7 Curtains: Viron Erol Vert
Galerist hosts the second solo exhibition titled “7 Curtains” by the artist Viron Erol Vert between 12th September and 21st October, 2012. Vert was born in Germany in 1975 to a family of Greek, Italian, and Syrian origins. Vert's own multi-cultural background is coloring his work, which arches between Occident and Orient.
“7 Curtains” alludes to the Turkish word perde, also associated with the acts of a play or an opera. On this theatre stage, Vert creates a new language of mysticism incorporating ancient beliefs, orientalist clichés and esoteric correspondences. He uses the power of myth and archetype to create post-modern alchemical processes - looking back while he's looking ahead.
With “7 Curtains” comes seven different mediums and seven different points of view, as Vert attempts to answer the questions that lie at the very heart of our existence. Like any good magus, he conjures up answers that are riddles in themselves. The flying carpet, for example, supposedly belonging to King Solomon, becomes an Abrahamic intersection and Vert uses it as a machine with hidden numerological properties to explore identity in a culturally tumultuous world. This is a recurring theme in Vert's art: Behind the beautiful object lies a deeper truth, but also more questions.
The themes are remixed and come out as something altered; an old question posed in a new way. The “7 Curtains” becomes a transformative process for the artist as well as the spectator. Like identity itself, it is an ever-changing process, a struggle between belonging and questioning, fought inside our hearts and souls as in countless wars throughout history. Behind the veils, riddles and curtains, Vert is searching for that rarest of commodities – peace.

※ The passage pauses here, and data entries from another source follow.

Estimates, from a fitted model

For each compound: ML-estimated high-frequency dielectric constant; ML-estimated Debye θ [kelvins]
Ba3Cd6Ca3Zn3Sb10 = 14.1 208
Pb0.7Sn0.3Te = 37.2 178
DyCl3F12 = 2.30 180
HgBr1.4F0.6 = 4.17 115
CrGe3I9 = 7.1 129
Bi0.1La0.9VO4 = 4.26 365
InSb4Te7 = 39.1 167
ZnNa2ZrO4 = 3.49 490
Mg6Mn5S16 = 6.2 374
PtTa2S5 = 17.3 219
AgNbSiO5 = 4.23 403
Cs2MnAs2S6 [P21/c] = 4.74 173
Cd0.3Ba0.7S = 5.2 231
Li0.5SnPb1.75Se2S2 = 10.5 179
ScLa3O6 = 4.01 409
La0.9Y0.1N0.94 = 9.7 363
| crystal | space group | method | N(EF) [per eV per atom] |
|---|---|---|---|
| cubic VNi5 | F-43m, #216 | ML-DFT (r2SCAN) | 0.77 |
| tetragonal La2Pd4CuZn3 | P-4m2, #115 | ML-DFT (r2SCAN) | 0.455 |
| orthorhombic La5IrAl2 | Pbam, #55 | ML-DFT (r2SCAN) | 0.98 |
| tetragonal RhPt2Au | P4/mmm, #123 | ML-DFT (r2SCAN) | 0.80 |
| Hf3VCr5Rh18 | Immm | ML-DFT (r2SCAN) | 0.80 |
| tetragonal NbCrPd2 | P4/mmm, #123 | ML-DFT (r2SCAN) | 0.690 |
| monoclinic Hf2AuZn | P21/m, #11 | ML-DFT (r2SCAN) | 0.75 |
| monoclinic Zr2As | C2/m, #12 | ML-DFT (r2SCAN) | 0.528 |
| monoclinic Sr4CrGa | C2/c, #15 | ML-DFT (r2SCAN) | 0.537 |
| tetragonal Cu2GeSbTe6 | P42/n, #86 | ML-r²SCAN+rVV10 | 0.460 |
| cubic ZrWCrMn | F-43m, #216 | ML-DFT (r2SCAN) | 0.569 |
| hexagonal TiRuS3 | P6322, #182 | ML-r²SCAN+rVV10 | 0.207 |
| trigonal ErMo3Li8 | P3m1, #156 | ML-DFT (r2SCAN) | 0.451 |
| orthorhombic NiGa2Sb3 | Imm2, #44 | ML-r²SCAN+rVV10 | 0.298 |
| monoclinic Sr2Rh4ZnPd3 | C2/c, #15 | ML-DFT (r2SCAN) | 0.76 |
| cubic Mg2AuAg | Fm-3m, #225 | ML-DFT (r2SCAN) | 0.258 |
| orthorhombic CaRh5P2 | Immm, #71 | ML-DFT (r2SCAN) | 0.499 |
| orthorhombic ordered Ba0.25Sr0.25Ca0.5 | Cmcm, #63 | ML-DFT (r2SCAN) | 0.94 |
| cubic H2Bi | Fd-3m, #227 | ML-DFT (r2SCAN) | 0.178 |
| rhombohedral MgAs2Zn2Ga2 | R-3m, #166 | ML-DFT (r2SCAN) | 0.095 |
| La2Rh4InSi3 | P-4m2 | ML-DFT (r2SCAN) | 0.636 |
| orthorhombic La2SbO5 | Immm, #71 | ML-r²SCAN+U | 0.084 |
| tetragonal GdCo2B2C | I4/mmm, #139 | ML-DFT (r2SCAN) | 0.407 |
| orthorhombic MnNiZn2 | Pmmn, #59 | ML-DFT (r2SCAN) | 0.356 |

| Crystal | Space group | Functional | Result |
|---|---|---|---|
| Ag<sub>4</sub>Cd<sub>2</sub>Cu<sub>3</sub>Mo<sub>25</sub>Re<sub>3</sub> | Amm2, orthorhombic | ML-DFT (r2SCAN) | lead of parallel spins over the best other order -2 meV per magnetic atom |
| Pr<sub>2</sub>O<sub>2</sub>Se(0001)/Dy<sub>2</sub>O<sub>3</sub>(110) | - | ML-r²SCAN+rVV10 | shortest distance across 2.22 Å |
| AlSi<sub>2</sub>Sr<sub>2</sub> | C2/m, monoclinic | ML-DFT (r2SCAN) | reflectance (450 nm) 42.5 % |
| Bi<sub>2</sub>O<sub>9</sub>Sr<sub>4</sub> | P-1, triclinic | ML-DFT (r2SCAN) | electron density of states mass 0.54 m_e |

In Vert's art, we find markers from a composite identity. The endless beats of Berlin techno-nights meet the perpetual whirling of the Turkish Dervish. Traditional materials and production techniques are used to convey futuristic imagery of the artist. Despite this, Vert's art rests calmly within its culturally mixed framework. The beauty of the sacred remains intact even as he reconfigures the motifs referring to faiths from all over the world.